According to Attilio Pacifici, the EU Head of Delegation to Uganda, the financing agreement for market access upgrade program aims at addressing both the supply side and market access constraints in East African community countries on export-oriented commodities for agro-industrial crops such as coffee tea cocoa and horticulture such as avocado spices and peas.
“There is a market in Europe, China and USA but the way you do things here is not right way. The kind of coffee you produce here cannot be sold in Europe. It can be sold here, but it cannot meet the demand in Europe. If you want to change your lives, meet the demands of the market,” he said at the signing of the agreement in Kampala on Friday.
He explained that by empowering local farmers with skills to attain international standards, they are improving their financial muscle to invest in production processes which are acceptable in the international market which will make them stronger trading partners.
“You must think about the whole chain. There is nothing government or the European Union can do if the private sector cannot meet these specifications. When you send mangoes or horticulture with insects and pesticides, they will be blocked and a lot of money would have been lost,” he explained.

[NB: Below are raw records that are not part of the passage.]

{"formula": "CaCl2-type CaBr2(001) surface", "sg": "Pnnm, No. 58", "case": "8.6 Å thick", "xc": "GGA-PBEsol", "average nearest-neighbor distance [Å]": 2.777, "distance between the top and bottom atomic planes of the slab [Å]": 6.840, "minimum distance between any two atoms [Å]": 2.755}
{"formula": "hexagonal Pt4Ge3Si3", "sg": "P-6m2, No. 187", "case": "neutral platinum interstitial (Pt_i), relative to the pure elements, supercell of 30 atoms", "xc": "PET-OMat-S (machine-learned potential)", "defect formation enthalpy ΔH_f [eV]": 1.55}
{"formula": "spinel ZnIn2O4", "sg": "Fd-3m, No. 227", "case": "neutral fluorine interstitial (F_i), 28-atom supercell", "xc": "DFT-LDA", "remark": "doubtful", "cell spin magnetic moment [μ_B]": 0.356, "largest on-site spin moment [μ_B]": 0.068}
{"formula": "InAlN2", "sg": "Cm", "case": "(010) surface, 6.6 Å film", "xc": "GGA-PBEsol", "E_vac − E_CBM [eV]": 4.29}
{"formula": "In2Ga2AlP5", "sg": "Imm2", "case": "(010) surface, 7.9 Å film", "xc": "HSE", "E_vac − E_CBM [eV]": 3.91}
{"formula": "Hf2SnSiO8", "sg": "I-4m2", "xc": "PBE+U+D3(BJ)-ATM", "remark": "doubtful", "orientationally averaged effective hole mass (harmonic average) [m_0]": 3.769}
{"formula": "monoclinic lithium cobalt oxide LiCo2O4", "sg": "P2/m, No. 10", "xc": "r²SCAN", "largest on-site spin moment [μ_B]": 0.527}
{"formula": "orthorhombic Zn3SSe2", "sg": "Cmc21, No. 36", "xc": "DFT-LDA", "theoretical bandgap energy [eV]": 1.43}
{"formula": "GaAl4As5", "sg": "Imm2", "case": "neutral As vacancy (next to 4 Al), 30-atom cell", "xc": "PBE+D4", "remark": "doubtful: the moment doesn't fit the electron count, so bands are partly filled on this k-mesh", "cell spin magnetic moment [μ_B]": 0.889, "largest on-site spin moment [μ_B]": 0.231}
{"formula": "rhombohedral MoSiC2(11-20) surface", "sg": "R3m, No. 160", "case": "9.3 Å thick", "xc": "GGA-PBE", "specific surface energy [J/m^2]": 1.82}
{"formula": "infinite-layer CaCuO2", "case": "neutral copper on the calcium site (CuCa), 32-atom supercell", "xc": "GGA-PBE", "average DOS within approximately ±0.4 eV of the Fermi level [states/eV per atom]": 0.253}
{"formula": "hexagonal CrMo3C2N2", "sg": "P-6m2, No. 187", "xc": "GGA-PBEsol", "remark": "without LO-TO splitting", "highest phonon wavenumber at q = 0 (without LO–TO splitting) [1/cm]": 734}
{"formula": "chalcopyrite AgGaSe2(110) surface", "case": "4.3 Å thick", "xc": "GGA-PBE", "average nearest-neighbor distance [Å]": 2.418, "distance between the top and bottom atomic planes of the slab [Å]": 3.314, "minimum distance between any two atoms [Å]": 2.365}
{"formula": "Hg5SSe4", "sg": "R3m", "case": "(11-20) surface, 6.5 Å film", "xc": "DFT-LDA", "ionization energy [eV]": 5.50}
{"formula": "rhombohedral TlPF6", "sg": "R-3m, No. 166", "case": "cadmium incorporated on the thallium sublattice (CdTl), (0001) biaxial strain ε_∥ = -1% (ordered-cell indexing), 1 of 4 sublattice sites", "xc": "HSE06@PBE", "remark": "doubtful", "theoretical maximum bandgap in the neighbourhood of the Fermi energy [eV]": 2.502}
{"formula": "monoclinic barium tantalum oxide BaTa3O6", "sg": "Cm, No. 8", "case": "neutral tantalum monovacancy (VTa), 30-atom supercell", "xc": "GGA-PBE", "average DOS within approximately ±0.4 eV of the Fermi level [states/eV per atom]": 0.310}
{"formula": "Sc2InN3", "sg": "I4/mmm", "case": "(110) surface, 6.9 Å film", "xc": "GGA-PBE", "ionization energy [eV]": 4.08}
{"formula": "Cs2MgCdBr6", "sg": "P-3m1", "case": "(10-10) surface, 19.7 Å film", "xc": "r²SCAN", "specific surface energy [J/m^2]": 0.10}
{"formula": "rhombohedral In2SeS", "sg": "R3m, No. 160", "xc": "DFT-LDA", "orientationally averaged effective hole mass (harmonic average) [m_0]": 0.149}
{"formula": "monoclinic SnGeSi4", "sg": "Cm, No. 8", "xc": "GGA-PBE", "remark": "doubtful: it includes the strain energy of another functional's geometry", "formation energy [eV/atom]": 0.17}
{"formula": "orthorhombic Cu-In-Al compound CuInAl(110) surface", "sg": "Fmmm, No. 69", "case": "8.8 Å thick", "xc": "GGA-PBE", "vacuum work function [eV]": 3.75}
{"formula": "trigonal Sn2Si3Ge5", "sg": "P3m1, No. 156", "xc": "AM05", "remark": "doubtful: it includes the strain energy of another functional's geometry", "formation energy [eV/atom]": 0.09}
{"formula": "trigonal indium gallium aluminum arsenide In3GaAl2As6", "sg": "P3m1, No. 156", "case": "bismuth incorporated on the indium sublattice (BiIn) (site 3 of 3), substituted fraction x = 1/9", "xc": "r²SCAN", "remark": "doubtful", "cell spin magnetic moment [μ_B]": 0.108, "largest on-site spin moment [μ_B]": 0.012}
{"formula": "orthorhombic Ta-Re compound TaRe(100) surface", "sg": "Cmmm, No. 65", "case": "6.3 Å thick", "xc": "DFT-LDA", "average DOS within approximately ±0.2 eV of the Fermi level [states/eV per atom]": 0.849}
Li2GeO3 (Cmc21, #36) | HSE06 hybrid DFT | calculated direct band gap: 5.65 eV; vs measured: optical gap 6.0 eV
KYCu2O4 (P4/mmm), (001) surface | r2SCAN meta-GGA | specific surface energy: 0.55 J/m2
alpha-Ta5Si3 (I4/mcm) | r2SCAN meta-GGA (remark: −3.35 eV on another face) | r2SCAN-calculated nitrogen adsorption energy ΔE_N: -2.94 eV
NdCuS2 (P21/c) | r2SCAN meta-GGA | ρ: 5.66 g/cm^3 | signed distance to the hull of all other phases (positive above): -34 meV/atom
Ruddlesden-Popper Ca3Ru2O7 | r2SCAN meta-GGA | ρ: 4.97 g/cm^3 | signed distance to the hull of all other phases (positive above): 8 meV/atom | cohesive energy: 5.49 eV atom⁻¹ | electronic density of states at the Fermi level N(EF): 0.30 per eV per atom
ZrPt8 (I4/mmm), (301) surface | BEEF-vdW, on RPBE's structures | energy of adsorption Ead of hydrogen at the BEEF-vdW level: -0.33 eV | energy of adsorption Ead of sulfur at the BEEF-vdW level: -1.74 eV | ΔE_H* − ΔE_S* from BEEF-vdW: 1.41 eV
Ca7AlIr16O48 (Cm) | r2SCAN meta-GGA | compression modulus: 104 GPa
MoPt3 (Pm-3m, #221) | r2SCAN meta-GGA | G: 110 GPa | elastic modulus: 291 GPa
InAsSe3 (Cmc21, #36) | r²SCAN+rVV10 | enthalpy of formation: -0.40 eV atom⁻¹
ordered Mg0.2Cd0.8Te (I-4m2, #119), neutral tellurium vacancy (V_{Te}) | r²SCAN+rVV10 | change in net magnetic moment per vacancy: 0.00 μ_B
W2B (Cmcm, #63) | r2SCAN meta-GGA | cell volume per atom: 12.2 Å^3/atom; vs measured: W2B (I4/mcm): volume 12.26 Å³/atom (diffraction)
Ti2MoPb (Fm-3m) | r2SCAN meta-GGA | enthalpy of formation: -0.02 eV atom⁻¹
A15 W3Si (Pm-3n, #223), (211)-oriented surface | r2SCAN meta-GGA | specific surface energy: 2.78 J/m2
rock-salt HfC, (100)-oriented surface | RPBE (remark: on (100), next to C and Hf) | RPBE activation energy for H2 dissociation from the gas phase: 0.72 eV | DFT-RPBE transition state energy for dissociative chemisorption of H2: 0.72 eV | RPBE dissociative adsorption energy of H2 (adjacent fragments): 0.53 eV
YPd3Ga2 (P6/mmm, #191) | r²SCAN, harmonic | min ω_opt(Γ) (r2SCAN, < 0 if imaginary): -40 cm-1 | highest Γ-point phonon frequency without LO-TO splitting (r2SCAN): 256 cm-1 | lowest wavenumber of the cell-doubling phonons calculated with r2SCAN (negative if imaginary): -44 cm-1 | largest-magnitude imaginary frequency in the r2SCAN phonon spectrum (shown as negative, 0 if none): -44 cm-1 | phonon cutoff frequency from r2SCAN: 295 cm-1
AgIn2AsTe2 (I-4m2) | r²SCAN+rVV10 | enthalpy of formation: -0.33 eV atom⁻¹
BiAl(BO3)2 (R-3, #148) | the study of doping limits (r²SCAN, against HSE06's band edges) | Fermi-level limit for hole doping, measured upward from the top of the valence band: 0.91 eV | n-type Fermi-level pinning position below the conduction band edge: 1.94 eV
ordered Ta0.5Nb0.5O2 (I41, #80) | r2SCAN meta-GGA | compression modulus: 242 GPa
Zr3Ta2C5 (R-3m, #166), interstitial sulfur (S_{i}) | r2SCAN meta-GGA | change in the cell's net magnetic moment due to a single sulfur interstitial: 0.00 μ_B
orthorhombic CaNbO3, (001)-oriented surface | r²SCAN+rVV10 | specific surface energy: 1.57 J/m2
Cu5Ge2 (Cmcm, #63), interstitial carbon (C_{i}) | r2SCAN meta-GGA | ΔV on adding one C atom: 12.3 Å^3 | change in the cell's net magnetic moment due to a single carbon interstitial: 0.00 μ_B
Cs4BaI6 (R-3c, #167) | G0W0 with the Bethe-Salpeter equation (from r²SCAN) | calculated optical bandgap at the G0W0/BSE level: 5.52 eV | energy of the lowest-lying direct excitonic state at the G₀W₀+BSE level: 5.52 eV | calculated Eb of the optical-gap exciton: 0.82 eV
Ga3SiCN3 (P3m1, #156) | r2SCAN meta-GGA | ρ: 5.45 g/cm^3 | signed distance to the hull of all other phases (positive above): 82 meV/atom | cohesive energy: 4.94 eV atom⁻¹
LiBiS2 (R-3m, #166), no spin | r2SCAN meta-GGA | enthalpy of formation: -0.85 eV atom⁻¹
BaSr5O6 (C2/m, #12) | r2SCAN meta-GGA | magnetic moment per atom: 0.00 Bohr magnetons per atom
BaY2PdO5 (P4/mbm, #127) | HSEsol | calculated band gap: 4.11 eV
CrO2 (Pnma, #62), (101)-oriented surface | r²SCAN+U+rVV10 | vacuum work function: 6.60 eV
MoBe16Sn7Ge8As32 (P-4, #81) | r2SCAN meta-GGA (remark: the magnetic order is undecided) | magnetic moment per atom: 0.03 Bohr magnetons per atom
breyite (CaSiO3) (P-1), neutral O vacancy | r2SCAN meta-GGA | change in net magnetic moment per vacancy: 0.00 μ_B
Li24CuNb7O28 (P1, #1) | r2SCAN meta-GGA | calculated band gap: 0.89 eV
TaTe4 (P4/mcc, #124), (210)-oriented surface | r²SCAN+rVV10 | vacuum work function: 4.21 eV
SrRu2Ga2C (P4/mmm, #123), (001)-oriented surface | r2SCAN meta-GGA | specific surface energy: 1.17 J/m2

Finance Minister Matia Kasaija, who signed on behalf of Uganda, applauded EU for the initiative.
He decried failure by Ugandan farmers to supply cows for the three newly constructed abattoirs, which are meant to export meat.
“We have three abattoirs in Bombo, Migera and Lyantondo but they do not have enough animals. The Egyptian one in Bombo needs 400 animals for slaughter daily but they are not there as far as beef is concerned,” he said explaining that the country does not have sufficient animals attributing the problem to low production.
The minister explained that even in horticulture, he is aware that farmers engaged in export business are facing production and logistical problems because the market is available but they cannot meet the quality and quantities required.